Well by now a lot of you are back at work and don’t feel like anything has really changed since 2014, and let’s face it, nothing has. I often look at our pets on NYE and think how odd they must think we are; a bunch of people all carrying-on and staying up late on this one (apparently) random night. Then again my cat seems surprised by, and then eats, her own fur off the floor, so maybe I’m being a bit generous attributing such thoughts to her.
But it is a good chance for making public declarations about what we are going to do more of, less of and goals we want to achieve. So here are my writing resolutions in no particular order:
- Submit at least one story every month
- Review feedback and edit my stories within a week of attending writers group
- Write at least 100 words a day (this is to form a habit, I don’t think 100 words a day will finish any of my novels)
- Upgrade my blog
- Out-loud edit every story before I send it anywhere.

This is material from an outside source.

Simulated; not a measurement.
{"formula": "Rh2PdInB", "space_group": "P4/mmm", "property": "orbital make-up of the electronic states", "method": {"name": "r²SCAN, with Löwdin's projections of the states", "program": "our DFT code", "known_error": "In our tests on 61 crystals, our DFT code and VASP agreed within 0.05 eV on a centre and 1 point on a share nine times in ten, but another choice of orbitals often changes a share by 10 to 60% of itself, and typically moves a centre by 0.1 eV, or by 0.3 for an early metal's d and 0.7 for a metal's p."}, "notes": ["Our DFT code projects the states on free atoms' orbitals, made orthogonal by Löwdin's method, and our own script averages over energy, so counts and shares are approximate.", "A shell's centre is the mean energy of the middle 80% of its filled states, over all its element's atoms, and its marks are the means around their 10% and 90% points. Its count includes its share of the bonds, so a formally empty shell has one too.", "Energies are from the Fermi level, and states are counted down to −12 eV, or −17 for In 5s, In 5p and B 2p. A shell may have gaps between its marks, so its centre is a mean and needn't be a level. Weight in a distant band can pull a mark far out, and the centre too.", "Densities of states are of both spins, and are converged to about 5%, except beside narrow peaks and in dips. Those at the Fermi level are averaged over about 0.1 eV, so beside a steep edge they take in its tail.", "The rest of the states lies in shells that aren't named, such as most elements' outer s, or in no orbital, as between the atoms. Most metals' empty p shells aren't projected on, so their neighbours' counts and shares take in part of that weight.", "These states are calculated without spin–orbit coupling, which would split In 5p."], "structure": {"cell": {"a": 4.12, "c": 4.157}, "sites": [["Rh", "2e", 0, 0.5, 0.5], ["Pd", "1a", 0, 0, 0], ["In", "1c", 0.5, 0.5, 0], ["B", "1b", 0, 0, 0.5]], "relaxed_in": "r²SCAN", "starting_structure": "a calculated one from the Alexandria database"}, "values": {"filled_shells": {"Rh 4d": {"electrons_per_atom": 8.3, "centre_eV": -2.55, "lower_mark_eV": -5.5, "upper_mark_eV": -0.8}, "Pd 4d": {"electrons_per_atom": 9.2, "centre_eV": -3.63, "lower_mark_eV": -6.0, "upper_mark_eV": -1.5}, "In 5s": {"electrons_per_atom": 1.1, "centre_eV": -6.35, "lower_mark_eV": -7.5, "upper_mark_eV": -2.2}, "In 5p": {"electrons_per_atom": 1.8, "centre_eV": -3.64, "lower_mark_eV": -6.4, "upper_mark_eV": -1.7}, "B 2p": {"electrons_per_atom": 2.3, "centre_eV": -4.92, "lower_mark_eV": -7.0, "upper_mark_eV": -1.8}}, "states_at_the_fermi_level_per_eV_per_atom": 0.098, "mean_states_per_eV_per_atom_in_ranges_from_the_fermi_level": {"−1.5 to 0 eV": 0.87, "−0.3 to 0 eV": 0.12, "0 to 0.3 eV": 0.13, "0 to 1.5 eV": 0.34}, "shares_at_the_fermi_level_percent": {"Rh 4d": 64, "Pd 4d": 15, "In 5p": 12, "B 2p": 6, "the rest": 2}, "states_at_the_fermi_level_per_eV_per_atom_of_its_element": {"Rh 4d": 0.16, "Pd 4d": 0.076, "In 5s": 0.0, "In 5p": 0.059, "B 2p": 0.029}}, "ground_state": {"method": "r²SCAN", "program": "our DFT code", "energy_above_hull_meV_per_atom": 29, "magnetic_order": "none"}, "notes_on_the_results": {"notes": ["Within 1.5 eV of the Fermi level the density of states, per eV and atom and averaged over about 0.1 eV, is highest (1.48) at −1.35 eV. Within 1.5 eV of the Fermi level it is lowest (0.095) at −0.05 eV."]}, "run_times": {"this_property": ["Our DFT code, r²SCAN single point with density of states (5 atoms, 9×9×9 k-mesh, 16×16×16 k-mesh for the density of states): 23 s on 4 vCPUs (AMD EPYC)."]}}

I also have a list of stories that I want to finish or re-write, but the plan is that that list will grow as I cross off the completed tasks throughout the year. The story names will be meaningless to you (and are very subject to change) so I haven’t included that list here.
Feel free to give me your writing resolutions or make suggestions for some that I should add!
Happy New Year! I hope 2014 is a peaceful, prosperous and environmentally friendly year.
I’ve started thinking about my goals for 2014, what I want to do more of, less of, and what I want to achieve. This got me thinking about my 2013 goals and I thought that I should check-off which things I had completed. Only I couldn’t find where I had written them down.
I remember being very motivated when I wrote the list, and I remember being convinced I was going to follow everything through. I think I can even remember signing the goal list, like it was some kind of contract with myself. So I don’t know how I expected to achieve those goals if I didn’t have them up where I could see them.
There is now a space cleared on my wall where my 2014 goals can take pride of place. Better still, I’m taking down some of the noise that is currently up on the wall, if I have too many pieces of paper up there, it will just blur into the background and not be seen.
So I guess I’m already getting ready for goal number one; keep my goals front of mind. If you don’t know what you are aiming for, there is a pretty good chance that you won’t get there.